The following presentation shows that they no longer do die casting. (Of course, if they were in the SBZ, their production equipment would have gone East as reparations anyway, and they’d have to restart from zero). They do make molds and do plastic injection molding, which from a process point of view has some similarities.

It looks like descendants of the eponymous Herr Kneifel run the company.


***Incidentally, the company that made the zinc Luger frames, Bernhard Kneifel Maschinenbau GmbH, is still in business. ***

There was also a .22 LR *Erma-Luger* commercially available in the US in the early 1970 as the EP-22, though how much an actual product of the actual Berthold Geipel ERma-Werke [at Dachau in the 1960s, and still using the Erma name and trademark after having been taken over in 1961 by Fiberglide, a division of Lear-Siegler, which traded under the Erma-Werke.]

Alan Ward

Need some way to factor in the sexy aspect of some classics versus the runs envy day ordinariness of most functional firearms.
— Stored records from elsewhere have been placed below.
Values estimated by a neural network

## amorphous La52Ge28Sc20 oxynitride with 31% N
ML-r2SCAN results
remark: a learned potential made the glass
formation energy per atom (ΔE_f): -2.54 eV/atom

## non-crystalline Ge0.36S0.3Te0.3As0.04
ML-r2SCAN+D3 results
remark: a learned potential made the glass
formation energy per atom (ΔE_f): -0.08 eV/atom

## non-crystalline Al0.47Si0.41Y0.12O1.7
ML-r2SCAN results
remark: a learned potential made the glass
formation energy per atom (ΔE_f): -3.11 eV/atom

## non-crystalline Se0.84Sn0.16
ML-r2SCAN+D3 results
remark: a learned potential made the glass
formation energy per atom (ΔE_f): -0.05 eV/atom

## non-crystalline germanium yttrium oxynitride (Y/(Ge+Y) = 0.06, N/(N+O) = 0.37)
ML-r2SCAN results
remark: a learned potential made the glass
formation energy per atom (ΔE_f): -1.55 eV/atom

## non-crystalline S0.64Te0.19Ge0.17
ML-r2SCAN+D3 results
remark: a learned potential made the glass
formation energy per atom (ΔE_f): -0.10 eV/atom

## non-crystalline Te0.35Sb0.32As0.21Si0.12
ML-r2SCAN+D3 results
remark: a learned potential made the glass
formation energy per atom (ΔE_f): 0.05 eV/atom

## non-crystalline Al0.58Mg0.33La0.09O1.33
ML-r2SCAN results
remark: a learned potential made the glass
formation energy per atom (ΔE_f): -3.10 eV/atom

## non-crystalline Si0.5Al0.28Y0.22O1.75
ML-r2SCAN results
remark: a learned potential made the glass
formation energy per atom (ΔE_f): -3.17 eV/atom

## amorphous Si63Al37 oxide
ML-r2SCAN results
remark: a learned potential made the glass
formation energy per atom (ΔE_f): -2.96 eV/atom

## non-crystalline Si0.67La0.26Al0.07O1.84
ML-r2SCAN results
remark: a learned potential made the glass
formation energy per atom (ΔE_f): -3.15 eV/atom

## non-crystalline Se0.54As0.22Ge0.18Si0.06
ML-r2SCAN+D3 results
remark: a learned potential made the glass
formation energy per atom (ΔE_f): -0.13 eV/atom

## non-crystalline Si0.45La0.3Y0.18Ti0.07O1.76
ML-r2SCAN results
remark: a learned potential made the glass
formation energy per atom (ΔE_f): -3.38 eV/atom

## non-crystalline Al0.56Mg0.44O1.28
ML-r2SCAN results
remark: a learned potential made the glass
formation energy per atom (ΔE_f): -3.00 eV/atom

## non-crystalline lanthanum silicon oxynitride (Si/(La+Si) = 0.32, N/(N+O) = 0.19)
ML-r2SCAN results
remark: a learned potential made the glass
formation energy per atom (ΔE_f): -3.05 eV/atom

## non-crystalline silicon titanium aluminum oxynitride (Ti/(Si+Ti+Al) = 0.12, Al/(Si+Ti+Al) = 0.06, N/(N+O) = 0.06)
ML-r2SCAN results
remark: a learned potential made the glass
formation energy per atom (ΔE_f): -2.81 eV/atom

## amorphous As88La12 oxynitride with 7% N
ML-r2SCAN results
remark: a learned potential made the glass
formation energy per atom (ΔE_f): -1.93 eV/atom

## amorphous Sr45Ga35Mg20 oxide
ML-r2SCAN results
remark: a learned potential made the glass
formation energy per atom (ΔE_f): -2.70 eV/atom

## non-crystalline silicon yttrium aluminum oxynitride (Y/(Si+Y+Al) = 0.36, Al/(Si+Y+Al) = 0.27, N/(N+O) = 0.12)
ML-r2SCAN results
remark: a learned potential made the glass
formation energy per atom (ΔE_f): -3.06 eV/atom

## non-crystalline Se0.7Si0.12Ga0.12Sb0.06
ML-r2SCAN+D3 results
remark: a learned potential made the glass
formation energy per atom (ΔE_f): -0.32 eV/atom

## non-crystalline Si0.88La0.07Sc0.05O1.94
ML-r2SCAN results
remark: a learned potential made the glass
formation energy per atom (ΔE_f): -3.00 eV/atom

## amorphous Si77Ti14Sc9 oxide
ML-r2SCAN results
remark: a learned potential made the glass
formation energy per atom (ΔE_f): -3.00 eV/atom

## amorphous As23Ga8S69
ML-r2SCAN+D3 results
remark: a learned potential made the glass
formation energy per atom (ΔE_f): -0.12 eV/atom

## amorphous Al46Si43Mn11 oxynitride with 25% N
ML-r2SCAN results
remark: a learned potential made the glass
formation energy per atom (ΔE_f): -2.44 eV/atom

Ca2MnGa2Ir4Au6 (No. 156); ML-r2SCAN; N(EF): 0.390 per eV per atom
YCr6Sn (No. 225); ML-r2SCAN; N(EF): 0.411 per eV per atom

rhombohedral DyOF, C at the O position by ML-r2SCAN with HSE06 band edges (remark: further charges may be stable; 4f levels left out) -> (0/-) CTL above the VBM 3.48 eV
AgMgCr2O8 (C2/m, No. 12) by ML-r2SCAN+U and PBEsol+U -> low-frequency dielectric constant 11.0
# Surrogate-model predictions for real and hypothetical materials (not calculations)

Crystal; Theory; Remark; Work per unit area to separate the interface into two free surfaces [J/m2]
hexagonal Ru(0001)/CuAu-I-type MnPt(101); ML-r2SCAN+rVV10; this method failed a lab check; 4.56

Machine-learning estimates for known or invented materials (not simulated directly).

ML-r2SCAN run on monoclinic Au₆ZnSn (C2/m, #12) finished: L* value = 88.2
ML-r2SCAN run on cubic IrPt₆AuSi₄ (P4̄3m, #215) finished: L* value = 77.2
ML-r2SCAN run on orthorhombic Mg₂ZrZn₄ (Immm, #71) finished: L* value = 82.6
ML-r2SCAN run on tetragonal ScCu₃Ga₂ (P4/mmm, #123) finished: L* value = 77.9
ML-r2SCAN run on orthorhombic Zr₆TaHf₅ (Immm, #71) finished: L* value = 76.5
ML-r2SCAN run on cubic Ba₂Pd₂As (Fm3̄m, #225) finished: L* value = 70.9
ML-r2SCAN run on monoclinic Ca₂Mn₂Cl₃ (C2/m, #12) finished: L* value = 60.0
ML-r2SCAN run on Heusler Rh₂MnSi finished: L* value = 72.4
ML-r2SCAN run on tetragonal BaGa₃Ge (I4mm, #107) finished: L* value = 81.7
ML-r2SCAN run on tetragonal SmAsSe (P4/nmm, #129) finished: L* value = 68.3
ML-r2SCAN run on monoclinic Y₂Ge₃Ga₂ (C2/m, #12) finished: L* value = 78.9
ML-r2SCAN run on orthorhombic CaRhGa₃ (Cmcm, #63) finished: L* value = 80.1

compound & symmetry & system & method & defect formation energy [eV] \\
\hline
rhombohedral Cu6TiO12 & No. 148 & neutral titanium vacancy defect (VTi), Ti-rich & ML-DFT-r2SCAN & 11.77 \\
cubic SiPt3 & No. 221 & neutral silicon vacancy defect (VSi), Si-rich & ML-DFT-r2SCAN & 0.43 \\
triclinic Sc13Hf15N29 & No. 1 & neutral nitrogen vacancy defect (VN), N-rich & ML-DFT-r2SCAN & 4.00 \\
triclinic Y5Fe2O12 & No. 2 & neutral oxygen vacancy defect (VO), O-rich & ML-DFT-r2SCAN & 1.27 \\
cubic CrAu7 & No. 225 & neutral chromium vacancy defect (VCr), Cr-rich & ML-DFT-r2SCAN & 0.60 \\
La2Bi2Ir4O13 & Fd-3m & neutral O vacancy, O-rich & ML-DFT-r2SCAN & 2.78 \\
Pt5SbSe3 & P21 & neutral Pt vacancy, Pt-rich & ML-r2SCAN+rVV10 & 0.73 \\
orthorhombic RhCu5Al6 & No. 65 & neutral copper vacancy defect (VCu), Cu-rich & ML-DFT-r2SCAN & 0.10 \\
monoclinic Tl2YAcSe4 & No. 10 & neutral selenium vacancy defect (VSe), Se-rich & ML-r2SCAN+rVV10 & 4.22 \\
rhombohedral Ni3CoMnGeO8 & No. 160 & neutral oxygen vacancy defect (VO), O-rich & ML-r2SCAN+U & 3.53 \\
tetragonal W4Cr3 & No. 139 & neutral chromium vacancy defect (VCr), Cr-rich & ML-DFT-r2SCAN & 2.49 \\
Cs2SnP2Se6 & P21/c & neutral Sn vacancy, Sn-rich & ML-DFT-r2SCAN & 1.89 \\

ML-r2SCAN+rVV10 predicts that amorphous Ge23Sb45Se32 (remark: a learned potential made the glass) has a density ρ of 5.45 g/cm³. ML-r2SCAN+rVV10 gives amorphous Si8S92 (remark: a learned potential made the glass) a density ρ of 2.05 g/cm³. ML-r2SCAN+rVV10 predicts that Ge5As12Se83 glass (at.%) (remark: a learned potential made the glass) has a density ρ of 4.25 g/cm³. ML-r2SCAN+rVV10 gives (HfO2)0.883(Al2O3)0.067(Ta2O5)0.05 glass (remark: a learned potential made the glass) a density ρ of 8.85 g/cm³. ML-r2SCAN+rVV10 predicts that (B2O3)0.76(Lu2O3)0.163(TiO2)0.077 glass (remark: a learned potential made the glass) has a density ρ of 3.53 g/cm³. ML-r2SCAN+rVV10 predicts that Hf0.93La0.07O0.824N0.761 glass (remark: a learned potential made the glass) has a density ρ of 9.77 g/cm³. ML-r2SCAN+rVV10 gives amorphous Fe58Sr36Zn6 oxide (remark: a learned potential made the glass) a density ρ of 4.80 g/cm³. ML-r2SCAN+rVV10 gives Ge11Sb41Se48 glass (at.%) (remark: a learned potential made the glass) a density ρ of 5.25 g/cm³.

Surrogate-model predictions for materials that may not exist (not simulated directly):

When ThGeTe (2L) is calculated with ML-r2SCAN+rVV10 (remark: this method failed a lab check), the work of separation is 0.36 J/m².
We ran ML-r2SCAN+rVV10 on Li2SeO3 (2L) (remark: this method failed a lab check) and found that its work of separation is 0.25 J/m².
We ran ML-r2SCAN+rVV10 on ZrBr (2L) (remark: this method failed a lab check) and found that its work of separation is 0.28 J/m².
We ran ML-r2SCAN+rVV10 on Ni6AgTe6 (2L) (remark: this method failed a lab check) and found that its work of separation is 0.51 J/m².
When bilayer AgBiP2Se6 is calculated with ML-r2SCAN+rVV10 (remark: this method failed a lab check), the work of separation is 0.26 J/m².
We ran ML-r2SCAN+rVV10 on Zr2PTe2 (2L) (remark: this method failed a lab check) and found that its work of separation is 0.36 J/m².
When Zn3In2S6 (2L) is calculated with ML-r2SCAN+rVV10 (remark: this method failed a lab check), the work of separation is 0.50 J/m².
We ran ML-r2SCAN+rVV10 on ThSe3 (2L) (remark: this method failed a lab check) and found that its work of separation is 0.28 J/m².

| Crystal | Method | Remark | Static relative permittivity |
|---|---|---|---|
| amorphous Al₁₉.₁Mg₁₃Ta₈.₅O₅₂.₃N₇.₁ | ML-r2SCAN | a learned potential made the glass | 11.7 |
Estimates from a network trained on simulations (not calculations).

With ML-r²SCAN, we obtain for LaY₂S₃ [No. 12] a bulk elastic modulus of 92 GPa.
With ML-r²SCAN+rVV10, we obtain for NaBaP [F-43m] a bulk elastic modulus of 33 GPa.
Calculations on Pd₂CoSn₃ [No. 65] with ML-r²SCAN yield a bulk elastic modulus of 112 GPa.
With ML-r²SCAN, we obtain for Ir₄Ge₃Sb₆Te₃ [No. 148] a bulk elastic modulus of 106 GPa.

Estimates, from a fitted model

Columns: ML-estimated formation enthalpy [eV/atom]; ML-estimated atomic volume Ω [Å³/atom]; ML-estimated θ_D [kelvins]; ML-estimated rigidity [GPa]; ML-estimated thermal conductivity λ [W/(cm K)]
Cd4SiAs2S9 | -0.57 23 230 17.2 0.0077
Co4RuO6 | -1.27 10.1 430 58 0.0487
Lu2FeNi | -0.26 18.6 250 39.9 0.173
Tl4CoBr6 | -0.83 32 110 7.4 0.00370
Rb2CCl6 (space group P-3m1) | -1.34 27 150 5.1 0.0064
CoTeH2O5 | -1.20 9.9 420 40.4 0.0304
Sn0.15Ge0.85Se2 | -0.35 28 180 12.5 0.0156
trigonal Zr6N (space group #162) | -0.64 20 300 56 0.093
La5Cd3 | -0.28 32 150 16.4 0.080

I’ve got one of the Mitchel Arms American Luger’s that I bought back in the mid 1990’s and IIRC it was not more than 400 USD. The tolerances on it are very tight. If I run a box of 50 115gr 9mm through it by round 46 or so it stops going completely back into battery. The joint part of the action will be raised up just a little and it wont fire. I just have to unload it and clean the rails slightly. I bought it because I knew I’d never be able to afford a historical Luger. Even back then a quality one was way out of my price range.

Hognose Post author

The tolerances on a matching numbers Luger, as evidenced by the fineness of the line between slide and frame, are quite something. It was one of the first things about firearms quality that impressed me as a kid, my Uncle Jim’s Luger.(He had a Luger, an early 1911, a Beretta 1934, and a Winchester 1906, among other guns; he was also the guy with the Nylon 66, previously mentioned).

Martin S

Ian of forgotten weapons talked slightly about similar issues making repro belt feeds for DP28s (RP46 they were called?)

Back in those days you had a machine with a jig that did one job. Once that job was done it went to another machine with another jig to do another job. Trying to recreate that on a modern CNC machine is impossible due to how the part must be clamped un the machine and what freedom of movement the machine is limited to. It can be done, but will take much longer, and will therefore entail far to much labour cost and time expenditure to be economical.

Any new mfg Luger would be expensive, as it would either require multiple CNC machines, with set-up time between each job/machine, or old-school inefficient machines bringing up production time.

Even the 80s made guns were made on the original Swiss tooling if I remember correctly.


***Even the 80s made guns were made on the original Swiss tooling if I remember correctly.***

The *Parabellum* guns were imported by Interarms in the 1970s [*Parabellums* not *Lugers*; Stoeger still owned the trademark name at that time] not the ’80s; I think the production runs had been completed by the end of the decade. They were mostly- but not all- of the Swiss pattern with grip safety, and are a neat little collectors item in their own right. The *Simpsons* Luger collectors listings show three such now available [ ] while there are better than a dozen pages of Mauser-produced P.08 pistolen listed, mostly wartime guns.